Chappell has done everything except win

Profile image for By Doug Ferguson
By Doug Ferguson

ST. SIMONS ISLAND, Ga. — Offer one mulligan to Kevin Chappell for the last year and the rules are bound to be broken.

He mentioned the tee shot on the 18th hole at Bay Hill that was buried in deep rough and forced him to lay up, and he finished one shot behind Jason Day. He mentioned the tee shot on the 17th hole at East Lake that missed the fairway by two steps and sunk to the bottom of the Bermuda rough, leading to an untimely bogey at the Tour Championship that cost him the lead.

Halfway through talking about the tee shot on the 18th in regulation at East Lake, he was reminded he could take only one shot back.

“I know, I know,” Chappell replied.

“How about 18 at Bay Hill?” he said after a long pause. “If I handled that situation differently, maybe the other two don’t happen.”

It’s easy to think about everything that didn’t go Chappell’s way over the last year because he is still searching for his first PGA Tour victory going into the RSM Classic at Sea Island, the final official PGA Tour event of the year.

The 30-year-old Californian doesn’t see it that way.

He was runner-up three times against some of the strongest fields, losing to the top two players in the world without doing much wrong. Jason Day beat him at the Arnold Palmer Invitational and The Players Championship, and Rory McIlroy beat Chappell and Ryan Moore at the Tour Championship.

Chappell rose to No. 28 in the world and went places he had never been. He played in the World Golf Championships for the first time, at the Bridgestone Invitational (tie for third behind Dustin Johnson) and the HSBC Champions. He made his inaugural trip to the British Open. He’ll make his debut in the Masters next year.

Missing from that itinerary is Kapalua for the winners-only Tournament of Champions.

“The competitor in me never wants to get that close that many times and not close,” Chappell said. “In the long run, that might be a great thing.”

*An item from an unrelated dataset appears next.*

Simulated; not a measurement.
{"material": "amorphous Zn₀.₆Al₀.₄O₀.₇₃N₀.₃₁ on 4H-SiC", "family": "amorphous insulators on GaN and silicon carbide", "design": {"channel": "4H-SiC", "host": "Zn", "guest": "Al", "share": 0.4, "nitrogen": 0.3}, "what": "one periodic stack of amorphous Zn₀.₆Al₀.₄O₀.₇₃N₀.₃₁ and 4H-SiC(0001), with two interfaces", "formula": "Al26Zn39C120H24N24O54Si120", "method": "Quenched from the melt with the learned potential PET-MAD, and partly relaxed in r²SCAN with the channel's inner planes held. The barriers use this stack's line-up, HSE06 edges for the channel, and dielectric-dependent PBE0 edges for the vibrating glass. The channel is two mirrored halves, whose backs are capped with hydrogen and face each other across a gap.", "check_against_measurements": {"summary": "Barriers for holes were compared with 18 photoemission values from three groups, mostly of simple oxides on GaN. A change of insulator within one group's values was 0.63 eV off, against 1.03 eV for predicting no change, but among the metal oxides alone it was hardly better than predicting no change. Barriers for electrons failed the same check (1.6 eV off, no better than no change), and oxynitrides, the interface's own dipole and the other properties are unchecked.", "properties": {"barrier for holes": {"bar": "missed, with an error in a change of 0.63 eV, where 0.5 was allowed and predicting no change gives 1.03", "least_change_taken_as_resolved": "0.65 eV"}}, "failed": {"barrier for electrons": "an error in a change of 1.63 eV, against a bar of 0.50 and 1.60 for predicting no change"}}, "known_limit": "Against 12 measured cases on GaN and SiC, ten of this method's conduction edges were within about 0.8 eV, as often high as low. MgO's was about 3 eV too low, and that of an oxide of Al and Ti 1.5 eV too high. So a change in the barrier for electrons between insulators was no better than predicting none.", "caveats": ["By our own rule, a cell is partly crystallised if its cations' strongest Bragg peak is over half a perfect crystal's. Glassy ones have 0.15 to 0.4 of it, and some lie between.", "The hybrid's gaps of these glasses can miss those of real films by about 2 eV either way. Silica's is 9.9 eV against a measured 8.9 (Afanas'ev and Stesmans, 2000), and MgO's barriers on GaN are 2.3 eV for holes and 0.1 for electrons, against a measured 1.2 and 2.8 (Supardan and colleagues, 2019)."], "quench_ps": 13.8, "partly_crystallised": false, "strongest_bragg_peak_of_the_cations": 0.241, "barriers_ev": {"electrons": -0.899, "holes": 1.379}, "r2scan_gap_at_one_k_point_ev": 0.03, "largest_force_left_ev_angstrom": 0.029, "structure_from_learned_potential": {"lattice_angstrom": [[9.228, 5.328, 0.0], [-9.228, 5.328, 0.0], [0.0, 0.0, 48.444]], "sites_fractional": [["Si", 0.9997, 0.5041, 0.5637], ["Si", 0.1733,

He mentioned the patience of Steve Stricker and the relatively slow start by Day, the No. 1 player in the world who won just one time in his first six years on tour. Chappell finished last season at No. 8 on the money list with just over $4.5 million.

It’s hard to get hung up on the negatives.

“It can never be a bad thing to play that much good golf,” Chappell said.

If he were to win this week — he was runner-up a year ago to Kevin Kisner — he won’t go to Kapalua because his wife, Elizabeth, is due to give birth to their second child in January. Chappell’s final event of the year is the Franklin Templeton Shootout, another perk to having a big year.